Highlights
- CLS secured £3.7 million in leasing deals in Q3 2024, up 50% year-over-year.
- Annual rents secured through the first nine months of 2024 totaled £10.1 million.
- Progress continues in sustainable initiatives, including energy and carbon savings.
CLS Holdings (LSE:CLI), a prominent UK property investment firm, demonstrated strong leasing activity and stable rental growth in the first three quarters of 2024, despite a challenging commercial real estate market. The company’s successful leasing activity and sustainability achievements underline its resilience and commitment to sustainable growth.
Leasing Highlights and Financial Gains
From January to September 2024, CLS secured 81 leasing deals, yielding an annual rent of £10.1 million, an increase of 5.5% above estimated rental values (ERV). Although total deals were slightly fewer compared to the same period in 2023, they nonetheless show robust demand, particularly for high-quality office spaces. CLS's Q3 leasing performance alone saw 23 new deals, bringing in £3.7 million—over 50% more than Q3 2023 and at 4.8% above ERV. The company’s most notable Q3 transactions included a 10-year lease with Médecins Sans Frontières in London and a major 10-year renewal with HPH Institute in Hamburg.
Occupancy and Vacancy Rates
CLS maintained high occupancy levels in its student and hotel accommodations, with student accommodations in Vauxhall fully let for the current academic year and the hotel recording record revenues. Although the overall vacancy rate rose slightly to 13.3% due to new refurbishments, underlying vacancy decreased from 10.8% to 10.5%. A substantial portion of this vacancy is within energy-efficient properties rated EPC A or B, which positions CLS well to reduce vacancies further in the short to medium term.
Financial Resilience and Debt Management
The Group’s financial position remains strong, with £62 million in cash and an additional £50 million in undrawn credit facilities as of September 30, 2024. Refinancing has been proactive, with 12 loans set to mature in 2025 already largely addressed through early refinancing and restructuring efforts.

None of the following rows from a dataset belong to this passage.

Task: estimate the ML-r2SCAN with HSE06 band edges result for the Ge vacancy in GeMgP2 (#122) (remark: further charges may be stable).
Answer: E(0/−) - E_VBM 1.85 eV

Q: What does ML-HSE06 give for Li substituting for Hg in Cu2GeHgS3Se (#8) (remark: further charges may be stable)?
A: The E(0/−) - E_VBM is 0.04 eV.

Q: What does ML-HSE06 give for Se vacancy in CuBeAlSe3 (Cm) (remark: further charges may be stable)?
A: The E(0/−) - E_VBM is 1.47 eV.

Task: estimate the ML-r2SCAN with HSE06 band edges result for F substituting for P in AgPSr (#194) (remark: further charges may be stable).
Answer: E(0/−) - E_VBM 0.64 eV

Task: estimate the ML-DD-RSH-CAM result for S substituting for O in AlO3Si (#162) (remark: further charges may be stable).
Answer: E(0/−) - E_VBM 7.23 eV

Q: What does ML-r2SCAN with HSE06 band edges give for Mg substituting for Ga in GaInO3 (#148) (remark: further charges may be stable)?
A: The E(0/−) - E_VBM is 0.96 eV.

Task: estimate the ML-r2SCAN with HSE06 band edges result for Bi substituting for O in cubic O2Zn (remark: further charges may be stable).
Answer: E(0/−) - E_VBM 2.18 eV

Q: What does ML-r2SCAN with HSE06 band edges give for N substituting for Se in Ag3Se3Y (#162) (remark: further charges may be stable)?
A: The E(0/−) - E_VBM is 0.04 eV.

Q: What does ML-HSE06 give for N substituting for Te in marcasite-type OsTe2 (remark: further charges may be stable)?
A: The E(0/−) - E_VBM is 0.67 eV.

Q: What does ML-DD-RSH-CAM give for N on O's site in SrGa2Ge2O8 (P21/c) (remark: further charges may be stable)?
A: The E(0/−) - E_VBM is 5.22 eV.

Q: What does ML-HSE06 give for As on Si's site in CaMgSi2O6 (C2/c) (remark: further charges may be stable)?
A: The E(0/−) - E_VBM is 4.14 eV.

Q: What does ML-r2SCAN+rVV10 with HSE06 band edges give for Ta substituting for Mo in MoTe2 (#160) (remark: further charges may be stable)?
A: The E(0/−) - E_VBM is 0.09 eV.

Task: estimate the ML-HSE06 result for the P vacancy in P2Se6Zn2 (#12) (remark: further charges may be stable).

As a result, the average cost of debt has decreased to 3.75%, with 84% of the debt portfolio now fixed or capped. By mid-November, CLS had collected 96% of Q4 rents, maintaining a solid rent collection rate in line with 2023 figures.
Sustainability Efforts and Awards
CLS made continued strides in sustainability throughout 2024, expecting a 3% reduction in energy use and scope 1 and 2 GHG emissions by year-end. The completion of EV charging and solar PV installations across the UK portfolio supports its Net Zero Carbon Pathway, along with extensive planning for eliminating fossil fuel reliance. CLS’s commitment to sustainability earned the company Gold certification from the EPRA and maintained its GRESB 4-star rating.
Development and Future Projects
In the third quarter, CLS progressed on several development fronts, including refurbishing The Brix in Essen and advancing preconditions at Bismarckstrasse and Debussy. The company continues to work with local councils and authorities, such as Lambeth Council and the GLA, to finalize plans for the anticipated Spring 2025 development at Citadel Place, with adjustments underway to optimize building heights and massing.